Everything was going Southern’s way in Saturday’s Bayou Classic — until it wasn’t.

A little more than midway through the second quarter, with a 20-10 lead, Southern quarterback Austin Howard dropped back and fired a 40-yard pass into the end zone — to a double-covered receiver.

In the amount of time it took Grambling defensive back Nicholas Peoples to put his hands in the air, everything changed for the Jaguars.

Peoples made a play on the underthrown ball, coming up with the game’s first turnover. He proceeded to run 46 yards to near midfield before Southern running back Lenard Tillery could make the tackle.

The Jaguars wouldn’t know it at the time, but Peoples’ interception would spell the beginning of the end for their upset bid.

“That was a little aggressive, but it was the right throw at the right time,” Howard said. “It just happened, and I have to live with that.”
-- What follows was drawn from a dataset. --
Simulation summary

BiCoLa3 (space group I4/mcm), (100) surface plane, 14.9 Å film
functional: hybrid DFT (HSE06)
WF: 2.21 eV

Southern had a chance to right the ship on the next drive, but a fumble by Southern receiver Nico Talbert at the Grambling 5-yard line killed what little momentum remained from the Jaguars’ quick start.

Prior to the interception, Southern produced 20 points on 230 yards, while the defense held the SWAC’s second-best offense to 124 yards, 46 of which came on a single play on the previous drive.

Grambling gained 455 yards of offense Saturday, including 401 yards in the final three quarters. Southern finished with 424 but only scored three more points following the interception.

At one point, Grambling scored 28 unanswered points but could have scored more if it weren’t for a drive-killing delay-of-game call at the end of the first half that would have given them the lead before the break.

“I got a big penalty in the red zone, then we gave up a 60-yard run play, things like that builds up momentum for the other team,” senior linebacker Daniel Brown said. “If you let a team like that get hot, you see what they can do.”

Southern coach Dawson Odums said Saturday’s game was indicative of the entire season.

Southern started strong and executed well, and then turnovers and penalties were its downfall. Odums has cited the youth of the Jaguars — a sophomore- and freshman-laden program — as primary reasons for those problems.

“You just can’t play like that,” he said. “You can’t turn the ball over. All year it’s been like that. In big games, we’ve turned the ball over, and teams have been able to stop us when we need to get points.

“I think this was a team we could have beat. We had the right game plan, and it just came down to execution.”